» **BRIEF**
According to the text on Sentinel filter and split transformations, where in the Defender portal do both features live?

» **DOCUMENT PASSAGE**

● ● ● ●

Sentinel filter and split transformations, and when to keep writing custom DCRs

For a long time, the answer to “how do I drop noisy events at ingestion in Sentinel” was the same: write a custom Data Collection Rule transformation, author the KQL, deploy the DCR, and maintain it as a JSON artefact. That is still the right answer for parsing, masking, schema shaping, and enrichment. It is now no longer the optimal route for simple “keep this, discard that, route the rest” decisions, because Microsoft has shipped two productised features that handle the common cases from the Defender portal’s Sentinel table UI: filter transformations and split transformations.

The two features are both DCR transformations under the hood. The reason to know they exist as separate features is that Microsoft has built explicit cost and behavioural guarantees around them that do not apply to a hand-rolled DCR.

What filter and split do

Both features live on the table itself in the Defender portal under Microsoft Sentinel > Configuration > Tables, and both are supported on any table that supports DCRs. Split has the additional requirement that the table must support Analytics-only ingestion, data-lake-only ingestion, and DCRs.

Filter discards data during ingestion. You author a KQL expression that evaluates to true for the data you want to throw away. From Microsoft’s how-to:

“Filters filter data out. Data matching the filter condition is discarded and isn’t ingested to either Analytics or Data lake tiers.”

● ● ● ●

» **PROVIDED INFORMATION**
Compound, Symmetry, System, measured, Functional, Remark, Result
ScPt6Cd, P4/mmm, on the lattice of ScPt6Zn, -, r²SCAN, -, ⟨d_NN⟩ 2.766 Å; average distance from the Cd site to its 12 nearest neighbors 2.798 Å
C8H8N18O8, P-1, +2% biaxial strain in the (001) plane, "unstrained C8H8N18O8 (P-1): volume 10.31 Å³/atom (85 K, diffraction)", r2SCAN+D3(BJ), -, V/N 10.2 Å3/atom
HfZrGeO6, P3m1, -, -, r²SCAN, -, V/N 10.2 Å3/atom
C7H10N2O2, P-1, -, -, r2SCAN+D3(BJ), -, longest C–X distance (X = first-shell neighbor) 1.536 Å
Cu2HgGeSeS2Te, Cm, on the lattice of Cu2HgSiSeS2Te, -, HISS+SOC, -, calculated lowest direct bandgap 1.066 eV
BaVAs2O8, C2/m, +1% biaxial strain in the (001) plane, -, GGA-PBEsol, -, net magnetization 0.08 μ_B/atom
chromous sulfide, P63/mmc, -, volume 14.81 Å³/atom (diffraction), HSE, not the ground state, V/N 16.7 Å3/atom
La2Ni2O5, Pbam, -, -, optB88-vdW, -, calculated bandgap 0.00 eV
ordered Zr1.5Ti0.5NbGe2, Amm2, +2.25% shear strain between [001] and [010], -, HSE, -, density of states within about 0.2 eV of the Fermi energy 0.350 states/eV per atom; strain energy per atom 2.805 meV atom⁻¹; shear stress 2.243 GPa
orthorhombic potassium metaniobate, -, +3% shear strain between [001] and [100], -, r2SCAN-L, -, strain energy per atom 2.900 meV atom⁻¹; shear stress 2.510 GPa
La3Pd4Cu4, Immm, -, -, HSE, -, density of states within about 0.4 eV of the Fermi energy 0.362 states/eV per atom
ordered WTe1.25S0.75, Cm, -, -, optB88-vdW, doubtful: it includes the strain energy of another functional's geometry, E_form -0.37 eV per atom
Ti2Au2C, R-3m, -, -, GGA-PBEsol, without LO-TO splitting, ω_max(Γ) 677 cm^-1
C10H4F3NO2S, P21/c, at 2 GPa, -, r2SCAN+D3(BJ), without LO-TO splitting, ω_max(Γ) 3296 cm^-1
C8H14O4, P1, at 1.5 GPa, -, rVV10, -, calculated lowest direct bandgap 5.008 eV
CuAg, P21/m, -, -, r²SCAN, -, density of states within about 0.2 eV of the Fermi energy 0.286 states/eV per atom; average electron speed at the Fermi level 10.56 10⁵ m/s; G_H 24.15 GPa; Young's modulus (Voigt–Reuss–Hill average) 68.08 GPa; ν_H 0.409; longitudinal wave speed c_L in a polycrystal 3.993 km s⁻¹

● ● ● ●

» **RESULT FOR THIS EXERCISE**
On the table itself, under Microsoft Sentinel > Configuration > Tables.